Now that the current inter-DAC is nearly done, the normally less-nonexistent level of blogging will resume.
Something that puzzles me about Orion, and about aerospace engineering programs in general, is why it seems every last organizational thing has to be reinvented with every new project.
LM has a pretty extensive process documentation organization, which promulgates company-standard procedures for even the most mundane of business activities. It also has a separate organization whose focus is specifically on engineering process improvement, through the creation of CAD tools and processes and the like.
So why, I have to wonder, has every project I have ever worked on with LM (X-33, VentureStar, ET, CEV/Orion, among others) started from scratch with everything from numbering schemes to release processes to configuration management to data vaulting to drawing formats and standards to basic skill mix and team structures?
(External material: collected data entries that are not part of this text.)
Calculated properties

- ScInCu2O4 [P2/m, #10], substitutional Cd on the In site, 1-in-4 replacement: PBE (remark: doubtful: it includes the strain energy of another functional's geometry) substitutional energy 1.55 eV
- InGaAsSb [R3m]: LDA DOS within ~0.2 eV of EF 0.109 states/eV per atom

formula  symmetry  case  functional  remark  result
ScRuNiGa  F4̄3m  -  DFT (PBEsol)  without LO-TO splitting  highest phonon wavenumber at q = 0 (without LO–TO splitting) 267 1/cm
Pd2Al  I4/mmm  -  hybrid DFT (HSE06)  -  calculated band gap E_g 0.00 eV
Lu₄Ir₂AgAuC₂  I4/mmm  +1.12% [100]/[001] shear strain  hybrid DFT (HSE06)  -  calculated band gap E_g 0.00 eV
BaGa₂Te₄  Cccm  -  DFT (r2SCAN)  -  ΔH_f -0.95 eV atom⁻¹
{"compound": "CH₂CHCH₂ adsorbed on the Ir(211) surface precovered with 3.7 × 10^14 O atoms/cm²", "system": "1.09 nm² cell", "method": "rev-vdW-DF2", "shortest C-Ir distance (adsorbate C, surface Ir) [angstrom]": 2.15, "longest C-H bond length in the adsorbate [angstrom]": 1.10, "largest C-C bond length inside the adsorbate [angstrom]": 1.46}
{"compound": "CH2C adsorbed on Al/Ir-terminated IrAl(110)", "method": "rev-vdW-DF2", "shortest C-Ir distance (adsorbate C, surface Ir) [angstrom]": 2.06, "shortest C-Al distance (adsorbate C, surface Al) [angstrom]": 2.11, "length of the C–C bond in the adsorbed state [angstrom]": 1.36, "length of the C–H bond in the adsorbed state [angstrom]": 1.10}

Computed values

Task: estimate the RPBE on rescaled r2SCAN geometries result for an excess oxygen atom in a-Ti37Al27C36 (mean over cells, without zero-point energy) (remark: not checked against measurements; the glass itself settled at a site, which makes this unsure; a site's energy may be too low, if the glass itself settled; a most stable site has a host atom moved to another place, and a lower one may have been missed; for H in metallic glasses such barriers are mostly above the measured ones; a learned potential made the glass).
Answer: activation energy of diffusion 1.46 eV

Calculated properties

optB88-vdW gives SrRh₂B₂N in I4/mmm a C33 of 310.2 GPa, a C44 of 73.45 GPa, a ν_VRH of 0.324, an aggregate compressional wave velocity V_P of 6.148 km s⁻¹, a speed of sound (shear waves, polycrystal) of 3.140 km s⁻¹ and a θ_D from the mean sound velocity of 447.3 K.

First-principles data

O migration at Pt(111) (toward the bulk), 2.1 × 10¹⁴ O atoms/cm², from the preferred adsorption site to the preferred site up to 2.15 Å below the surface / BEEF-vdW on rescaled rev-vdW-DF2 geometries / overall activation energy (no ZPE): 3.12 eV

Simulation summary

[HSE06 (partly with r2SCAN force constants) + T-matrix and Boltzmann transport] ZnInGaO₄ (IGZO) (R3m, No. 160), B dopant on a Ga site (B_{Ga}), ordered structure, charge state +2, off-center B, free-carrier scattering neglected, defect concentration 1 × 10²⁰ cm⁻³, directionally averaged (remark: the same calculation in r2SCAN missed its lab check on dopants that give free carriers; the defect's scattering is probably a little low; the real, disordered material conducts heat much less well): lattice thermal conductivity at 300 K (with only the defect's force-constant change) = 15.8 W/(m K)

DFT results

Q: What does DFT (r2SCAN) give for orthorhombic Al₂As₂InP₅ (space group C222₁)?
A: The formation energy is -0.17 eV/atom.

Task: estimate the DFT-PBEsol result for KBrI6 (space group R-3m).
Answer: electron effective mass 0.21 m_e

Task: estimate the PET-OMat-S (machine-learned potential) result for tetragonal Co₂CrGe (space group P4/mmm) (ε_biax = +1.6% in the (110) plane, all other strains zero).
Answer: energy relative to the unstrained cell 7.016 meV/atom and mean in-plane stress, positive in tension 5.538 GPa

Task: estimate the PET-MAD-S 1.6 (machine-learned potential) result for tetragonal HgIn₂Pt₃ (space group P4/mmm) (remark: without LO-TO splitting).
Answer: highest zone-center phonon 159 cm-1

Task: estimate the WC result for CdHg2S2Se (space group R3m) (-1.5% biaxial strain in the (0001) plane).
Answer: volume 26.2 Å³/atom

Task: estimate the rSCAN result for orthorhombic C₅GeSn₂ (space group Amm2) (remark: doubtful: it includes the strain energy of another functional's geometry).
Answer: formation energy 1.10 eV/atom

Q: What does DFT (r2SCAN) give for tetragonal ordered LaP₀.₅As₀.₅ (space group P4/mmm)?
A: The bulk modulus is 73 GPa.

Q: What does r²SCAN+SOC give for IrSi (space group P21/c) (-1.2% biaxial strain in the (001) plane)?
A: The density of states within about 0.2 eV of the Fermi level is 0.102 states/eV per atom.

Q: What does hybrid DFT (HSE06) give for rhombohedral Au₆Rb₂SiSn (space group R3m) (remark: doubtful: the gap is so narrow that the bands may be crossed or inverted)?
A: The computed band gap is 0.14 eV.

Task: estimate the PBEsol+DMFT result for orthorhombic Co₃MnNi₃Pt (space group Amm2) ((010) plane strained biaxially by +0.5%).
Answer: largest lasting moment of a d shell in the paramagnet 3.329 μB and largest instantaneous moment of a d shell 3.541 μB

Q: What does OFR2 give for hexagonal AgGaSc (space group P6̄m2)?
A: The volume is 17.9 Å³/atom.

Task: estimate the r²SCAN+rVV10 result for tetragonal FeHf₂PtSb₂ (space group I4̄2d) ((001) plane strained biaxially by +2.4%).
Answer: volume 20.3 Å³/atom

Q: What does r²SCAN+D3(BJ) give for triclinic C₂₆H₁₀N₄Te₄ (space group P1̄)?
A: The volume is 13.5 Å³/atom.

Task: estimate the mBEEF result for Zr3TiSb4 (space group P3m1).
Answer: density of states within about 0.4 eV of the Fermi level 0.562 states/eV per atom

Q: What does OFR2 give for orthorhombic Na₂PdSe₂ (space group Cmc2₁)?
A: The formation energy is -0.86 eV/atom.

Task: estimate the r²SCAN+D3(BJ)-ATM+SOC result for orthorhombic Ir₂Nb₃Zr₃ (space group Pmm2).
Answer: density of states within about 0.2 eV of the Fermi level 0.790 states/eV per atom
With DD-RSH-CAM, we obtain for Nb substituting for In (NbIn) in zinc blende InAs [F-43m] a closest niobium–arsenic distance, charge state +2 of 2.47 Å, a Nb displacement from the ideal lattice site, charge state +2 of 0.08 Å, a closest niobium–arsenic distance, charge state +1 of 2.53 Å and a Nb displacement from the ideal lattice site, charge state +1 of 0.08 Å.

Simulation summary

According to HSE06, Cu2MgCl4 (Aem2) (P = 2 GPa) has a calculated band gap of 3.0 eV.
At the r2SCAN level, Hf3GaC (Pm-3m) shows a calculated band gap of 0.0 eV.
At the optB88-vdW level, antifluorite Rb2O shows a calculated band gap of 1.5 eV.
According to CAM-B3LYP, wolframite-type MgWO4 has a calculated band gap of 7.9 eV. Experimentally, it has an optical gap of 4.17 eV (at an unstated temperature, by ultraviolet–visible spectroscopy, on a sample made by solid-state reaction).
According to HSE06, ZnBi2 (P-3m1) ([1-100]–[0001] shear strain: +3.6%) has a calculated band gap of 0.0 eV.
At the r2SCAN level, Ca2MnS3 (P-3m1) (remark: not the ground state) shows a calculated band gap of 1.5 eV.
At the HSE12 level, Nb2As2P (Cm) (in the Mo2As2P lattice) shows a calculated band gap of 0.0 eV.
According to r2SCAN, Cu2ZnSiO2Se2 (Fmm2) (P = 8 GPa) has a calculated band gap of 0.0 eV.
According to CAM-B3LYP, TiP2O6F2 (P-3) (remark: doubtful: the step to a band edge, which was taken from another method's bands, may not hold here) has a calculated band gap of 7.9 eV.
According to PBEsol, Al3B4N6As (R3m) ((0001) plane strained biaxially by +1.6%) has a calculated band gap of 0.0 eV.
At the WC level, Ti2TaMoC3 (P-1) (P-1 order with 60% unlike pairs) shows a calculated band gap of 0.0 eV.
According to PBE0, orthorhombic antiperovskite Ca3SiO (Pnma) has a calculated band gap of 1.2 eV. Experimentally, Ca3SiO (Pnma) has a band gap of 0.87 eV (powder, diffuse reflectance).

Computed values

## AuAgLi2 (space group Fm-3m)
DFT-PBEsol results
elastic constant C44: 42.02 GPa
Poisson's ratio (Hill average): 0.380

## InGaN2 (space group R3m), +1% uniaxial strain along [0001]
DFT-PBEsol results
remark: doubtful: the gap is so narrow that the bands may be crossed or inverted
calculated smallest direct gap: 0.136 eV
observed: In0.5Ga0.5N (alloy, wurtzite, P63mc): band gap = 1.75 eV (film, 295 K, optical absorption)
Computed values

| compound | symmetry | method | cell volume per atom [Å³ per atom] |
|---|---|---|---|
| molybdenum titanium silicide (Mo2TiSi3) | Amm2 | GGA-PBEsol | 14.0 |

formula  symmetry  method  result
Na$_{3}$PaPu$_{3}$Se$_{8}$  #166  r2SCAN+rVV10  Se 4p orbital occupancy per atom 4.6; selenium 4p band centre (filled states only, valence band top at zero) -3.09 eV
Cs$_{2}$ZrTe$_{3}$O$_{12}$  #166  r2SCAN  Cs 5p orbital occupancy per atom 6.0; cesium 5p band centre (filled states only, valence band top at zero) -5.71 eV; Zr 4d orbital occupancy per atom 1.8; zirconium 4d band centre (filled states only, valence band top at zero) -3.03 eV; Te 5s orbital occupancy per atom 0.7; tellurium 5s band centre (filled states only, valence band top at zero) -9.65 eV
Cu2VO3(AsO4)  Cm  r2SCAN+U  As 4p orbital occupancy per atom 1.1; arsenic 4p band centre (filled states only, valence band top at zero) -4.88 eV; O 2p orbital occupancy per atom 5.0; oxygen 2p band centre (filled states only, valence band top at zero) -2.58 eV
CsLaCo$_{2}$Br$_{8}$  #148  r2SCAN+U+rVV10  Cs 5p orbital occupancy per atom 6.0; cesium 5p band centre (filled states only, valence band top at zero) -6.80 eV; La 5d orbital occupancy per atom 1.6; La 4f orbital occupancy per atom 0.2; lanthanum 4f band centre (filled states only, valence band top at zero) -1.59 eV; Co 3d orbital occupancy per atom 7.3
YRhPtZn  #216  r2SCAN  Zn 3d orbital occupancy per atom 10; zinc 3d band centre (filled states only, Fermi level at zero) -7.33 eV
W$_{2}$Ni$_{21}$B$_{6}$  #225  r2SCAN  W 5d orbital occupancy per atom 4.9; tungsten 5d band centre (filled states only, Fermi level at zero) -3.62 eV; Ni 3d orbital occupancy per atom 8.8; nickel 3d band centre (filled states only, Fermi level at zero) -2.38 eV; B 2p orbital occupancy per atom 2.8; boron 2p band centre (filled states only, Fermi level at zero) -4.97 eV
alpha-cesium chloride  #221  r2SCAN+rVV10  Cs 5p orbital occupancy per atom 6.0; cesium 5p band centre (filled states only, valence band top at zero) -6.20 eV; Cl 3p orbital occupancy per atom 5.8; chlorine 3p band centre (filled states only, valence band top at zero) -0.48 eV
SrNiF$_{4}$  #63  r2SCAN+U  Ni 3d orbital occupancy per atom 8.1; nickel 3d band centre (filled states only, valence band top at zero) -1.40 eV; F 2p orbital occupancy per atom 5.8; fluorine 2p band centre (filled states only, valence band top at zero) -2.83 eV
Rb$_{2}$K$_{3}$BaBr$_{6}$  #12  r2SCAN+rVV10  Br 4p orbital occupancy per atom 5.8; bromine 4p band centre (filled states only, Fermi level at zero) -6.02 eV
nickel digermanide (NiGe$_{2}$)  #225  r2SCAN  Ni 3d orbital occupancy per atom 8.9; nickel 3d band centre (filled states only, Fermi level at zero) -2.71 eV; Ge 4s orbital occupancy per atom 1.5; germanium 4s band centre (filled states only, Fermi level at zero) -8.99 eV; Ge 4p orbital occupancy per atom 2.7; germanium 4p band centre (filled states only, Fermi level at zero) -4.45 eV
Ta$_{4}$GeC$_{2}$As  #187  r2SCAN  Ta 5d orbital occupancy per atom 3.9; tantalum 5d band centre (filled states only, Fermi level at zero) -3.97 eV; Ge 4s orbital occupancy per atom 1.3; germanium 4s band centre (filled states only, Fermi level at zero) -9.27 eV; Ge 4p orbital occupancy per atom 2.9; germanium 4p band centre (filled states only, Fermi level at zero) -3.38 eV
La2Nb3Si4  P21/c  r2SCAN  Si 3p orbital occupancy per atom 2.8; silicon 3p band centre (filled states only, Fermi level at zero) -2.75 eV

Calculated properties

DyZnIn (space group P63/mmc, no. 194)
functional: r²SCAN
worst-axis ρ0λ: 26.3 ×10⁻¹⁶ Ω m²

Mn5Sb (space group Cmmm, no. 65)
functional: r²SCAN
worst-axis ρ0λ: 26.4 ×10⁻¹⁶ Ω m²
current spin polarization: 11 %

Ag3RhF7 (space group Cm, no. 8)
functional: r²SCAN
worst-axis ρ0λ: 112 ×10⁻¹⁶ Ω m²
current spin polarization: -99 %

CaIrO3 (space group R-3c, no. 167)
functional: r²SCAN
worst-axis ρ0λ: 32.0 ×10⁻¹⁶ Ω m²
current spin polarization: -100 %

Zr2IrAs (space group P21/m, no. 11)
functional: r²SCAN
worst-axis ρ0λ: 23.4 ×10⁻¹⁶ Ω m²

La2Ru3Al (space group P63/mmc, no. 194)
functional: r²SCAN
worst-axis ρ0λ: 20.8 ×10⁻¹⁶ Ω m²
current spin polarization: 10 %

SrLaAu4 (space group Immm, no. 71)
functional: r²SCAN
worst-axis ρ0λ: 20.0 ×10⁻¹⁶ Ω m²

Cu2GeTe2S (space group Imm2, no. 44)
functional: r²SCAN
worst-axis ρ0λ: 93.5 ×10⁻¹⁶ Ω m²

Computed values

| crystal | space group | system | theory | calculated Eg [eV] | experimental value |
|---|---|---|---|---|---|
| orthorhombic antimony tetroxide (SbO₂) | Pna2₁, no. 33 | - | HSEsol | 3.41 | band gap = 3.26 eV (powder, UV-vis absorption at room temperature) |
| orthorhombic osmium diantimonide (OsSb₂) | Pnnm, no. 58 | geometry optimized with r2SCAN | an optimally tuned hybrid with spin-orbit coupling | 0.63 | band gap = 0.2 eV |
PET-OMat-S (machine-learned potential) run on triclinic Sn2TiS2SeTe3 (#1) (remark: doubtful: it includes the strain energy of another functional's geometry) finished: ΔE_mix vs. R3 Ti3S2SeTe3 and R3 Sn3S2SeTe3 = 7.542 meV per atom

compound & space group & functional & remark & result \\
\hline
Pd2Ge & P4/nmm & r²SCAN & - & permittivity at 633 nm (ε1) -8.7; permittivity at 633 nm (ε2) 21 \\
Y3Pt12Al & P4/mmm & r²SCAN & - & volume 16.6 Å³/atom \\
Ba2Au6InGa & C2/m & r²SCAN & - & nearest neighbours (Au–Ga) 2.56 Å; nearest neighbours (Au–In) 2.72 Å; nearest neighbours (Ba–Au) 3.49 Å \\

You’d think that after so many decades that a lot of this stuff would have become routine by now — revised periodically as new technology becomes available, of course, but not built anew every time.
A counter argument to this — and one I used frequently when confronted with the All-Encompassing Michoud Excuse for Not Improving Processes: “That’s the way ET does it” — is that one ought to take advantage of the start of a new program to incorporate the lessons learned from other programs, thereby continuously improving the way business is done. Unfortunately, there doesn’t seem to be a middle ground between status quo and Year Zero when it comes to these things.
If LM were smart, it would set up a “project in a box”, with all of the essential organizational elements defined and ready to go. Or rather, a handful of such packages, designed for projects of different sizes, from small R&D efforts up to major production programs.